The basic premise of FIRE is that a person in their 20’s, normally in a white collar career trajectory would find as many ways as possible to save as much as possible (ex. 50% of their income) so that their working career is shortened from decades to say 8-10 years.
That nest egg that would have been built would be allocated into income producing assets (stocks, real estate) that would provide a steady cash flow. The owner of such nest egg would then be free to do as they please as they would be free from work.
This was all really appealing to me, especially given the fact that I always wanted to travel the world, moving around the globe unattached.
The problem came during the first year of college where I found the living on your own with 0 social life, walking to work in a secondary US city not that great. Sure it was doable, but as the months rolled by, I came to a dawning realization.
The Problem With FIRE
Those folks that saw through with FIRE were normally in their mid to late 30’s so I thought to myself, 2 weeks PTO (paid time off) until I approached middle age. Translation: I would be sacrificing my youth for a dream far in the future.
I cannot confirm this firsthand, but early 20’s seeing the world vs 30’s is far different. Instead of being an idealistic youth with boundless curiosity witnessing firsthand the different cultures of the world, it would be an older man, likely jaded from years in the office and staying in resorts doing packaged tours (how many 30 something backpackers are there anyways).
So big picture, pursuing FIRE requires sacrifice but I’m not referring to material goods. For the most part, that can be postponed to a later period without too much consequence. What I am referring to is time and experiences that come along with it. There are different stages in a person’s life and each stage has certain things you can and cannot do.

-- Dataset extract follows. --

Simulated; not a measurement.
{"material": "amorphous Si₈₄Zr₁₆ oxynitride with 29% N", "family": "silicate glasses and oxynitrides", "design": {"base": "Si", "second": "Zr", "second_percent": 16, "third": null, "third_percent": 0, "fourth": null, "fourth_percent": 0, "nitrogen": 29}, "nominal_atomic_percent": {"N": 18.44, "O": 45.15, "Si": 30.58, "Zr": 5.83}, "method": "One cell of this glass, which learned potentials quenched from the melt and DFT then relaxed. One cell's values scatter about the glass's. Springs kept the hot anions from pairing. So fast a quench leaves more disorder than a real glass has, and the composition may really crystallise or unmix. VASP then calculated the cells in r²SCAN+rVV10 at one k-point, without spin. A learned potential proposes how the ions follow a strain or a field, and directions in which it slides are pinned. That can leave one cell's modulus a fifth too high. The moduli are Voigt's averages, an upper bound. Neighbours are counted within 1.32 times the cation's usual distance to its three nearest anions, and their means are over the cations. The mean bond length averages each kind of bond's median. The formation energy is from the elements' crystals and molecules, with no correction. The electrons' responses are plain r²SCAN's. The spectrum is of independent electrons on a finer mesh, with the empty bands raised by HSE06's shift. Tauc's line is fitted where α is 30,000 to 200,000 per cm, and no gap is given where it ends well below the cells' lowest transitions. The index is at 633 nm, from ε∞ in a finite field, with that spectrum's dispersion.", "check_against_measurements": {"summary": "Against measurements on dense films and bulk glasses of oxides and oxynitrides, this method's mean error, and its root-mean-square error in a change, were: density 1% low and 5% (45 cases); Young's modulus 18% low and 21% (29 cases); index 1% high and 3% (34 cases); dielectric constant κ 3% low and 37% (76 cases); Tauc gap 13% low and 23% (31 cases, and 1 with no value). Over amorphous materials of all sorts, they were 1% high and 2% for 50 bond lengths, and 1% high and 13% for 53 coordination numbers. No formation energy or thermal conductivity was compared.", "properties": {"density": {"bar": "met", "least_change_taken_as_resolved": "12%"}, "Young's modulus": {"bar": "missed, with an error in a change of 21% (23% among films), against a bar of 11% and 64% for predicting no change", "least_change_taken_as_resolved": "26%"}, "refractive index": {"bar": "missed, with an error in a change of 4.1% among films, against a bar of 3.5% and 19% for predicting no change", "least_change_taken_as_resolved": "7%"}, "dielectric constant κ": {"bar": "missed, with an error in a change of 37% (45% among films), against a bar of 15% and 90% for predicting no change", "least_change_taken_as_resolved": "57%"}, "Tauc gap": {"bar": "missed, with an error in a change of 23%, against a bar of 9% and 39% for predicting no change", "least_change_taken_as_resolved": "26%"}, "mean bond length": {"bar": "missed, with an error in a change of 2.7% among films, against a bar of 2% and 22% for predicting no change", "least_change_taken_as_resolved": "4%"}, "mean coordination number": {"bar": "missed, with an error in a change of 13% (15% among films), against a bar of 10% and 69% for predicting no change", "least_change_taken_as_resolved": "17%"}}}, "atoms_in_the_cell": {"N": 18, "O": 45, "Si": 30, "Zr": 6}, "density_g_per_cm3": 3.271, "youngs_modulus_gpa": 135.118, "mean_coordination": 4.333, "mean_bond_length_angstrom": 1.769, "formation_energy_ev_per_atom": -2.45, "static_dielectric_constant": 7.786, "refractive_index": 1.817, "tauc_gap_ev": 4.244, "bulk_modulus_gpa": 83.275, "shear_modulus_gpa": 54.945, "electronic_dielectric_constant": 3.217, "hse06_gap_between_levels_at_gamma_ev": 3.334, "failures": [], "structure_from_the_learned_potential": {"cubic_cell_side_angstrom": 10.65, "positions_angstrom": {"N": [[6.068, 4.541, 7.575], [7.771, 7.359, 4.296], [6.923, 6.266, 1.958], [9.941, 1.314, 2.591], [8.505, 9.621, 9.978], [9.831, 7.198, 9.085], [8.254, 8.93, 2.208], [3.388, 1.308, 4.543], [10.35, 3.032, 8.069], [2.724, 9.34, 0.071], [5.926, 4.282, 10.258], [0.654, 4.717, 5.806], [0.583, 0.269, 0.723], [9.164, 0.487, 7.645], [1.94, 7.573, 2.251], [3.267, 9.632, 3.848], [1.876, 6.799, 10.033], [6.153, 8.507, 0.451]], "O": [[0.971, 5.142, 3.151], [10.62, 4.796, 10.254], [8.317, 4.29, 9.222], [9.716, 6.629, 2.298], [1.512, 2.89, 4.264], [0.404, 7.435, 4.34], [7.733, 1.44, 3.831], [9.583, 3.571, 3.937], [3.695, 3.569, 0.509], [8.541, 8.879, 7.287], [4.852, 7.974, 2.887], [3.672, 5.039, 8.852], [4.503, 7.505, 9.213], [5.675, 0.22, 3.123], [1.712, 10.398, 6.371], [6.452, 9.103, 8.486], [2.222, 2.856, 7.289], [4.26, 2.51, 8.871], [6.857, 4.728, 5.133], [5.838, 2.266, 6.016], [3.005, 6.817, 7.334], [6.243, 2.769, 2.183], [3.616, 3.514, 2.932], [0.101, 8.367, 0.644], [9.703, 2.5, 0.105], [2.168, 0.967, 9.153], [0.815, 10.378, 4.127], [1.03, 5.382, 8.048], [3.743, 4.139, 5.422], [9.074, 9.867, 4.668], [6.929, 6.59, 9.196], [6.139, 10.261, 5.772], [9.956, 1.614, 5.519], [6.716, 0.766, 8.048], [0.486, 9.615, 9.046], [7.238, 0.493, 1.161], [4.481, 6.225, 1.106], [0.027, 7.903, 6.742], [4.09, 0.715, 7.2], [3.069, 6.979, 4.692], [3.562, 1.154, 1.849], [8.443, 6.275, 6.704], [8.196, 3.044, 6.641], [1.399, 2.755, 1.407], [5.864, 6.935, 6.038]], "Si": [[0.44, 4.092, 4.26], [5.681, 0.805, 6.79], [0.579, 6.692, 2.923], [1.85, 8.067, 0.589], [0.935, 3.894, 7.283], [3.271, 7.981, 3.404], [3.203, 6.626, 8.99], [9.721, 3.609, 9.59], [0.079, 1.795, 1.165], [7.517, 9.552, 0.761], [2.26, 10.625, 4.866], [3.116, 1.683, 8.074], [4.039, 0.387, 3.235], [7.813, 10.135, 8.335], [1.609, 10.385, 10.078], [2.981, 2.667, 1.652], [7.279, 6.313, 5.508], [8.213, 7.191, 2.648], [6.032, 7.943, 9.471], [6.769, 1.314, 2.478], [9.301, 1.956, 3.987], [0.453, 6.086, 9.429], [6.87, 4.967, 9.039], [5.58, 7.324, 1.567], [3.129, 2.996, 4.44], [9.992, 8.774, 9.863], [6.733, 3.574, 6.346], [4.412, 3.837, 9.711], [9.261, 7.434, 7.485], [9.35, 2.027, 7.071]], "Zr": [[10.406, 9.946, 2.441], [7.233, 9.415, 4.346], [5.66, 4.6, 1.594], [1.396, 6.659, 5.908], [4.545, 5.585, 6.555], [10.308, 10.037, 6.269]]}}, "structure_relaxed_by_dft": {"cubic_cell_side_angstrom": 10.623, "positions_angstrom": {"N": [[6.058, 4.544, 7.553], [7.767, 7.329, 4.276], [6.894, 6.254, 1.941], [9.917, 1.282, 2.593], [8.486, 9.597, 9.951], [9.811, 7.172, 9.08], [8.242, 8.884, 2.185], [3.395, 1.311, 4.539], [10.324, 3.012, 8.058], [2.733, 9.323, 0.074], [5.916, 4.27, 10.239], [0.63, 4.694, 5.786], [0.583, 0.26, 0.732], [9.131, 0.477, 7.602], [1.953, 7.554, 2.257], [3.271, 9.608, 3.863], [1.872, 6.776, 10.026], [6.128, 8.507, 0.44]], "O": [[0.997, 5.127, 3.144], [10.614, 4.759, 10.244], [8.309, 4.302, 9.19], [9.702, 6.584, 2.283], [1.506, 2.866, 4.246], [0.388, 7.419, 4.328], [7.708, 1.449, 3.833], [9.554, 3.566, 3.89], [3.665, 3.56, 0.483], [8.528, 8.849, 7.276], [4.854, 7.953, 2.89], [3.68, 5.046, 8.811], [4.49, 7.498, 9.177], [5.664, 0.207, 3.111], [1.705, 10.405, 6.384], [6.43, 9.1, 8.44], [2.211, 2.834, 7.244], [4.251, 2.514, 8.816], [6.835, 4.714, 5.099], [5.811, 2.263, 6.001], [2.977, 6.835, 7.319], [6.208, 2.765, 2.188], [3.598, 3.521, 2.914], [0.111, 8.354, 0.664], [9.643, 2.477, 0.112], [2.159, 0.988, 9.152], [0.819, 10.32, 4.142], [1.035, 5.362, 8.029], [3.736, 4.147, 5.406], [9.044, 9.846, 4.628], [6.914, 6.591, 9.177], [6.137, 10.235, 5.771], [9.942, 1.615, 5.5], [6.706, 0.793, 8.044], [0.495, 9.584, 9.022], [7.239, 0.496, 1.17], [4.455, 6.221, 1.087], [0.028, 7.871, 6.728], [4.081, 0.684, 7.19], [3.067, 6.949, 4.688], [3.549, 1.157, 1.844], [8.431, 6.243, 6.686], [8.179, 3.045, 6.601], [1.374, 2.759, 1.4], [5.86, 6.934, 6.031]], "Si": [[0.44, 4.073, 4.237], [5.668, 0.808, 6.786], [0.589, 6.672, 2.913], [1.867, 8.051, 0.6], [0.924, 3.873, 7.258], [3.272, 7.963, 3.41], [3.186, 6.629, 8.971], [9.692, 3.589, 9.573], [0.065, 1.778, 1.164], [7.501, 9.531, 0.757], [2.266, 10.607, 4.876], [3.103, 1.667, 8.046], [4.027, 0.385, 3.229], [7.799, 10.119, 8.312], [1.612, 10.364, 10.062], [2.959, 2.67, 1.636], [7.267, 6.29, 5.488], [8.198, 7.156, 2.626], [6.013, 7.946, 9.435], [6.754, 1.316, 2.479], [9.279, 1.95, 3.98], [0.457, 6.056, 9.419], [6.853, 4.964, 9.019], [5.562, 7.319, 1.551], [3.126, 2.996, 4.43], [9.973, 8.752, 9.848], [6.71, 3.573, 6.322], [4.411, 3.829, 9.673], [9.239, 7.4, 7.48], [9.322, 2.022, 7.048]], "Zr": [[10.367, 9.896, 2.457], [7.194, 9.373, 4.337], [5.624, 4.598, 1.605], [1.386, 6.632, 5.895], [4.518, 5.599, 6.557], [10.286, 9.993, 6.246]]}}, "run_times": ["melt and quench on the learned potential PET-MAD-S 1.6, 6 runs (96 to 99 atoms): 6,480 to 7,630 s each on 4 vCPUs (AMD EPYC).", "r²SCAN+rVV10 relaxation in VASP, 6 runs (96 to 99 atoms): 170 to 270 s each on 16 vCPUs (AMD EPYC, Intel Xeon).", "r²SCAN response to a field in VASP, 4 runs (96 to 99 atoms): 955 to 1,835 s each on 16 vCPUs (AMD EPYC).", "r²SCAN+rVV10 force constants in VASP, 4 runs (96 to 99 atoms): 375 to 426 s each on 16 vCPUs (AMD EPYC, Intel Xeon).", "r²SCAN+rVV10 elastic constants in VASP, 6 runs (96 to 99 atoms): 556 to 1,117 s each on 16 vCPUs (AMD EPYC, Intel Xeon).", "HSE06 levels in VASP, 4 runs (96 to 99 atoms): 94 to 175 s each on 16 vCPUs (AMD EPYC, Intel Xeon).", "r²SCAN optical spectrum in VASP, 4 runs (96 to 99 atoms): 395 to 665 s each on 16 vCPUs (AMD EPYC, Intel Xeon)."]}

Just as an adolescent attends secondary school and a top athlete is in his/her 20’s, many pursuits are tied to an age group. Of course a few individuals deviate, but let’s stick with the rule rather then the acception.

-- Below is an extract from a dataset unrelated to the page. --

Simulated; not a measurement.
{"formula": "Sc6MgCu5", "space_group": "Cmmm", "property": "electric field gradients and quadrupole couplings", "method": {"name": "r²SCAN", "program": "dft", "known_error": "In our tests on 74 crystals, 83 quadrupole couplings of various elements lay typically 10% from the measured ones, and within 25% four times in five, though small ones can be far off."}, "notes": ["The gradients are for atoms at rest. Vzz is the tensor's principal value of largest size. A coupling is the size of eQVzz/h, for the isotope's tabulated quadrupole moment Q (Stone, IAEA, INDC(NDS)-0833, 2021). A site's number counts its element's sites in the structure's order."], "caution": "Some of these results are doubtful; see the notes after them.", "values": {"sites": {"Sc1": {"Vzz_1e21_V_per_m2": -0.83, "asymmetry": 0.45, "isotope": "45Sc", "quadrupole_coupling_size_MHz": 4.43, "highest_NQR_line_MHz": 0.93}, "Sc2": {"Vzz_1e21_V_per_m2": 0.55, "asymmetry": 0.12, "isotope": "45Sc", "quadrupole_coupling_size_MHz": 2.91, "highest_NQR_line_MHz": 0.623}, "Mg": {"Vzz_1e21_V_per_m2": -0.47, "asymmetry": 0.92, "isotope": "25Mg", "quadrupole_coupling_size_MHz": 2.28, "highest_NQR_line_MHz": 0.611}, "Cu1": {"Vzz_1e21_V_per_m2": 1.74, "asymmetry": 0.78, "Vzz_axis": "along a", "isotope": "63Cu", "quadrupole_coupling_size_MHz": 9.24, "highest_NQR_line_MHz": 5.07}, "Cu2": {"Vzz_1e21_V_per_m2": -1.18, "asymmetry": 0.15, "Vzz_axis": "along a", "isotope": "63Cu", "quadrupole_coupling_size_MHz": 6.3, "highest_NQR_line_MHz": 3.16}, "Cu3": {"Vzz_1e21_V_per_m2": -0.47, "asymmetry": 0.06, "Vzz_axis": "along a", "isotope": "63Cu", "quadrupole_coupling_size_MHz": 2.5, "highest_NQR_line_MHz": 1.25}}}, "structure": {"cell": {"a": 4.636, "b": 13.983, "c": 6.598}, "sites": [["Sc", "4k", 0, 0, 0.2668], ["Sc", "8n", 0, 0.3271, 0.2547], ["Mg", "2b", 0.5, 0, 0], ["Cu", "2c", 0.5, 0, 0.5], ["Cu", "4i", 0, 0.1528, 0], ["Cu", "4j", 0, 0.1666, 0.5]], "relaxed_in": "r²SCAN", "starting_structure": "a calculated one from the Alexandria database"}, "ground_state": {"method": "r²SCAN", "program": "dft", "energy_above_hull_meV_per_atom": 37, "magnetic_order": "none"}, "notes_on_the_results": {"notes": ["At Cu2, a coarser mesh of k-points changes the gradient by 6%.", "At Cu3, a coarser mesh of k-points changes the gradient by 16%.", "By Löwdin's projections, Cu1's d orbitals hold 9.68 electrons, and dxy + dx²−y² − (dxz + dyz)/2 − dz² is +0.01, with z along the axis of Vzz; Cu2's d orbitals hold 9.69 electrons, and dxy + dx²−y² − (dxz + dyz)/2 − dz² is 0.00, with z along the axis of Vzz; Cu3's d orbitals hold 9.69 electrons, and dxy + dx²−y² − (dxz + dyz)/2 − dz² is −0.01, with z along the axis of Vzz. These counts move charge from anions to cations, so they compare only between sites with like neighbours, and to about 0.03 electron. A positive imbalance makes Vzz more positive, but uneven p orbitals, which aren't counted, often outweigh it.", "At Sc1, Sc2 and Mg, a coarser mesh of k-points may change the gradient by up to a quarter, or by 0.04 × 10²¹ V/m² where it is small.", "Where the asymmetry is near 1, Vzz's sign and axis say little."]}, "run_times": {"this_property": ["r²SCAN single point with electric field gradients, 2 runs (12 atoms): 16 s (432 k-points) and 23 s (900 k-points) on 16 vCPUs (AMD EPYC).", "r²SCAN single point (12 atoms, 432 k-points): 20 s on 16 vCPUs (AMD EPYC).", "Together these used 16 vCPU-minutes."]}}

In other words, the problem with FIRE. This less then conventional path entails sacrificing a life stage along with many of the experiences thst go along with it.
If said experiences in the immediate post educational years, say trying different careers, seeing the world (unattached) is something you have no desire over. FIRE may be an option. Many firsthand accounts of people that pursued FIRE worked like a dog in their corporate positions (admirable) and saved aggressively (also admirable) to lead a middle class style life where they spend their newfound freedom with their children or traveling with family or pursuing a hobby. Absolutely nothing wrong with this.
Alternatives To FIRE
But if there are crazy ideas you want to pursue that would only feel right while you are young. Then odds are the rigors of FIRE will get in the way. Chances are, you don’t need a lifetime’s worth of savings to pursue a highly impractical idea. So digital nomadism or what I did might work for you.
Econ 101 first lesson is, there is no such thing as a free lunch. There is always a price to be paid. So the question becomes, are you willing to pay the price for FIRE?